Our next talk in our 2020-2021 McGill Linguistics Colloquium Series will be given by Lisa Matthewson (University of British Columbia) on Friday, April 16th, at 3:30pm. The title and abstract are included below.
If you have not yet registered for the colloquium series, please do so here (you only need to register once for the 2021-2021 year). For more information on upcoming events in the McGill Linguistics department, please see our website.
Evidential-temporal interactions do not (always) come for free
Lisa Matthewson (joint work with Yuto Hirayama)
Evidentials are usually assumed to encode the speaker’s source of evidence for their utterance. However, a growing body of research proposes that evidence source does not need to be hardwired into the lexical entry of the evidential morphemes; instead, evidential restrictions can be derived from temporal or aspectual information in the rest of the sentence (e.g., Chung 2007, Lee 2013 for Korean; Koev 2017 for Bulgarian; Bowler 2018 for Tatar; Speas 2021 for Matses).
In this talk we argue that the derivation of evidence source from temporal information is not always tenable. Drawing on data from five languages from four families, we argue that evidentials can lexically encode restrictions on the time the speaker acquired their evidence for the truth of the prejacent proposition (the Evidence Acquisition Time). Evidentials can do this independently of temporal marking elsewhere in the sentence, and they sometimes must encode both temporal and evidence source information.

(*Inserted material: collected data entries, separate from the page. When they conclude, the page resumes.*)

Computed values

## ordered Zr0.5Ti0.5Si in P21/m, (010) slab, 3.7 Å film
DFT (LDA) results
density of electronic states g(E) within roughly 0.2 eV on either side of the Fermi level: 0.740 states/eV per atom

## NiAgCu2 in I-4m2
DFT (LDA) results
density of electronic states g(E) within roughly 0.2 eV on either side of the Fermi level: 0.482 states/eV per atom
mean Fermi velocity ⟨vF⟩: 5.698 10⁵ m/s

## PdNi2 in I4/mmm, (101) slab, 5.2 Å film
DFT (LDA) results
density of electronic states g(E) within roughly 0.2 eV on either side of the Fermi level: 2.070 states/eV per atom
spin polarization around the Fermi energy: -83.93 %
highest spin moment of any atom: 0.837 μB

## 2H-TaS2
DFT-PBE results
density of electronic states g(E) within roughly 0.2 eV on either side of the Fermi level: 0.740 states/eV per atom

## δ-TiH2 in Fm-3m, (110) slab, 6.2 Å film
RPBE results
density of electronic states g(E) within roughly 0.2 eV on either side of the Fermi level: 0.612 states/eV per atom

## HfWN2 in P-6m2, (11-20) slab, 4.4 Å film
DFT-PBE results
density of electronic states g(E) within roughly 0.2 eV on either side of the Fermi level: 0.796 states/eV per atom

## Nb2VCN2 in I4/mmm, (001) slab, 20.0 Å film
DFT-PBEsol results
density of electronic states g(E) within roughly 0.2 eV on either side of the Fermi level: 0.547 states/eV per atom

## LiOsO3 in R-3c, (11-20) slab, 7.6 Å film
DFT-PBEsol results
density of electronic states g(E) within roughly 0.2 eV on either side of the Fermi level: 0.373 states/eV per atom

## NaBi in P4/mmm, (110) surface, 4.8 Å film
r2SCAN+rVV10 results
density of electronic states g(E) within roughly 0.2 eV on either side of the Fermi level: 0.285 states/eV per atom

## MgCu in P4mm, (110) slab, 4.4 Å film
DFT-PBEsol results
remark: doubtful
density of electronic states g(E) within roughly 0.2 eV on either side of the Fermi level: 0.424 states/eV per atom

## ordered W0.5Mo0.5Si2 in C2/m, (100) slab, 3.9 Å film
DFT-PBE results
density of electronic states g(E) within roughly 0.2 eV on either side of the Fermi level: 1.102 states/eV per atom

## Ni2GeSi in P21/m, (010) surface, 10.1 Å film
LDA (VWN) results
density of electronic states g(E) within roughly 0.2 eV on either side of the Fermi level: 0.366 states/eV per atom

## Sn2PbSi in R3m, (11-20) slab, 4.5 Å film
DFT-r2SCAN results
remark: doubtful
density of electronic states g(E) within roughly 0.2 eV on either side of the Fermi level: 0.525 states/eV per atom

## PtPdSi in C2/m, (010) slab, 7.9 Å film
DFT-r2SCAN results
density of electronic states g(E) within roughly 0.2 eV on either side of the Fermi level: 0.513 states/eV per atom

## TiZrPTe2 in R3m, 2D slab, 1 layer
DFT (LDA) results
density of electronic states g(E) within roughly 0.2 eV on either side of the Fermi level: 0.452 states/eV per atom

## TaRuNiAl in P4mm, (110) surface, 4.3 Å film
DFT-PBEsol results
density of electronic states g(E) within roughly 0.2 eV on either side of the Fermi level: 0.677 states/eV per atom

## Fe2CoPt in Cmcm, (001) slab, 4.1 Å film
DFT-r2SCAN results
density of electronic states g(E) within roughly 0.2 eV on either side of the Fermi level: 0.470 states/eV per atom
spin polarization around the Fermi energy: -44.32 %
highest spin moment of any atom: 3.275 μB

## TiMo2Si6 in C222, (001) slab, 6.5 Å film
DFT-PBE results
density of electronic states g(E) within roughly 0.2 eV on either side of the Fermi level: 0.585 states/eV per atom

## ordered PtGe0.5Si0.5 in Pmma, (100) slab, 9.8 Å film
DFT-PBEsol results
density of electronic states g(E) within roughly 0.2 eV on either side of the Fermi level: 0.200 states/eV per atom

## MnFe in P4/mmm, (110) surface, 8.6 Å film
DFT-PBEsol results
remark: doubtful
density of electronic states g(E) within roughly 0.2 eV on either side of the Fermi level: 1.805 states/eV per atom

## TiTaSi4 in F222
DFT-PBE results
density of electronic states g(E) within roughly 0.2 eV on either side of the Fermi level: 0.251 states/eV per atom

## NiAl in R-3m, (11-20) surface, 5.5 Å film
DFT-PBE results
remark: doubtful
density of electronic states g(E) within roughly 0.2 eV on either side of the Fermi level: 0.573 states/eV per atom

## Ti2Zn, (001)-oriented film, about 11 Å thick, with Hf for the outermost Ti
DFT-PBEsol results
density of electronic states g(E) within roughly 0.2 eV on either side of the Fermi level: 0.819 states/eV per atom
spin polarization around the Fermi energy: 8.48 %
highest spin moment of any atom: 0.109 μB

## LaPt2GeSi in P4/nmm, (100) slab, 4.4 Å film
DFT-PBEsol results
density of electronic states g(E) within roughly 0.2 eV on either side of the Fermi level: 0.753 states/eV per atom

In particular, we argue that English inferential apparently and seem, the Japanese indirect evidential yooda and reportative sooda, and the St’át’imcets (a.k.a. Lillooet; Salish) perceived-evidence inferential an’ all require that the earliest time their prejacent p becomes true, EARLIEST(p) (cf. Beaver and Condoravdi 2003) precedes or coincides with the Evidence Acquisition Time. Conversely, English epistemic should and the German epistemic modal sollte encode the opposite relation: EARLIEST(p) must follow the EAT. A third group of evidentials encode no temporal restrictions: the English epistemic modal must, St’át’imcets inferential k’a and reportative ku7, and Gitksan (Tsimshianic) inferential ima and reportative gat. Comparing temporal evidentials with non-temporal ones supports the view that a temporal component is hardwired into the lexical semantics of the former set. Finally, the fact that the temporal contributions cross-cut the evidential ones supports the proposal that one cannot be reduced to the other in these languages.